_Prompt 1_
According to the supplied passage, in which case was the doctrine of prospective overruling applied for the first time after being imported?
_Prompt 2_
Do these statements agree with the supplied passage? Reply yes or no to each and quote the deciding words exactly.
(a) The Supreme Court observed that the decision in the UCO Bank case was correct.
(b) Prospective overruling is described as a feature of American jurisprudence.
(c) The doctrine of prospective overruling can be applied without being stated expressly.

_Supplied passage_
··········
Furthermore, even the justification with regard to impact of the judgment of the learned Single Judge in the case of UCO Bank (supra) would not be available in view of the judgment of the Supreme Court in the case of Allahabad Bank (supra). As noticed earlier, the Supreme Court had clearly observed that the decision in the UCO Bank case (supra) was not correct. The Supreme Court has also held as follows :-

"Thus, the adjudication of liability and the recovery of the amount by execution of the certificate are respectively within the exclusive jurisdiction of the Tribunal and the Recovery Officer and no other Court or authority much less the Civil Court or the Company Court can go into the said questions relating to the liability and the recovery except as provided in the Act. Point 1 is decided accordingly."

The aforesaid law would be applicable with retrospective effect as it has not been specifically made prospective. This proposition of law has been clearly laid down by the Supreme Court in the case of P.V. George & Ors., vs. State of Kerala & Ors., reported in (2007) 3 SCC 557, in the following words :-

"19. It may be true that when the doctrine of stare decisis is not adhered to, a change in the law may adversely affect the interest of the citizens. The doctrine of prospective overruling although is applied to overcome such a situation, but then it must be stated expressly. The power must be exercised in the clearest possible terms. The decisions of this Court are clear pointer thereto."

Again in the case of M.A. Murthy vs. State of Karnataka & Ors., reported in (2003) 7 SCC 517, the Supreme Court has clearly observed :-

"8. The learned counsel for the appellant submitted that the approach of the High Court is erroneous as the law declared by this Court is presumed to be the law at all times. Normally, the decision of this Court enunciating a principle of law is applicable to all cases irrespective of its stage of pendency because it is assumed that what is enunciated by the Supreme Court is, in fact, the law from inception. The doctrine of prospective overruling which is a feature of American jurisprudence is an exception to the normal principle of law, was imported and applied for the first time in L.C. Golak Nath v. State of Punjab. In Managing Director, ECIL v. B. Karunakar the view was adopted. Prospective overruling is a part of the principles of constitutional cannon of interpretation and can be resorted to by this Court while superseding the law declared by it earlier. It is a device innovated to avoid reopening of settled issues, to prevent multiplicity of proceedings, and to avoid uncertainty and avoidable litigation. In other words, actions taken contrary to the law declared prior to the date of declaration are validated in larger public interest. The law as declared applied to future cases. (See Ashok Kumar Gupta v. State of U.P. and Baburam v. C.C. Jacob.). It is for this Court to indicate as to whether the decision in question will operate prospectively. In other words, there shall be no prospective overruling, unless it is so indicated in the particular decision. ... ... ... ..."
··········
_Record set_

formula, symmetry, method, remark, net magnetization [μB per atom]
NiBe3Cd4Sn8P16, I-4, r2SCAN meta-GGA, -, 0.0
NdZn3V4O12, Im-3, r2SCAN meta-GGA, 4f moments left out; the magnetic order is undecided, 0.2
NdGaTe2, P21/m, r2SCAN meta-GGA, 4f moments left out, 0.0
Hf3Pd2PtGa3, P-6, r2SCAN meta-GGA, -, 0.0
Zn8InGa15O32, R-3m, r²SCANh, -, 0.0
Ti4C3N, R-3m, r2SCAN meta-GGA, -, 0.0
Li3W4O4(PO4)5, Cc, r²SCAN+U, the magnetic order is undecided, 0.1
ScTi4N, C2/c, r2SCAN meta-GGA, -, 0.0
beta-BaMo2TeO9, -, r²SCAN+rVV10, -, 0.0
orthorhombic BaPbO3, -, r²SCAN+rVV10, -, 0.0
PtGeSb, Pbca, r2SCAN meta-GGA, -, 0.0
ScCd5, Cmmm, r2SCAN meta-GGA, -, 0.0
ZrGeSi, Cmcm, r2SCAN meta-GGA, -, 0.0
MgHg2Se3, Imm2, r2SCAN meta-GGA, -, 0.0
Ba3CaGe2, Ibam, r²SCAN+rVV10, -, 0.0
GdV2O4, I41/amd, r²SCAN+rVV10, the magnetic order is undecided, 0.0
YSn3, Cmcm, r2SCAN meta-GGA, -, 0.0
Y5Ga2Sb, I4/mcm, r2SCAN meta-GGA, -, 0.0
PbSi53, F-43m, HSE06 hybrid DFT, -, 0.0
ScPd5P, P4/mmm, r2SCAN meta-GGA, -, 0.0
C11b FeAl2, -, r2SCAN meta-GGA, -, 0.0
τ-Zr2Co21B6, -, r2SCAN meta-GGA, the magnetic order is undecided, 0.9
Ag8Cu8Zn8Sn7ReSe32, I-4, r²SCAN+rVV10, the magnetic order is undecided, 0.0
Nb2PdTe6, P-31m, r²SCAN+rVV10, the magnetic order is undecided, 0.1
··········
_Answer 1_
L.C. Golak Nath v. State of Punjab.

_Answer 2_
(a) No: "the decision in the UCO Bank case (supra) was not correct"
(b) Yes: "The doctrine of prospective overruling which is a feature of American jurisprudence"
(c) No: "it must be stated expressly"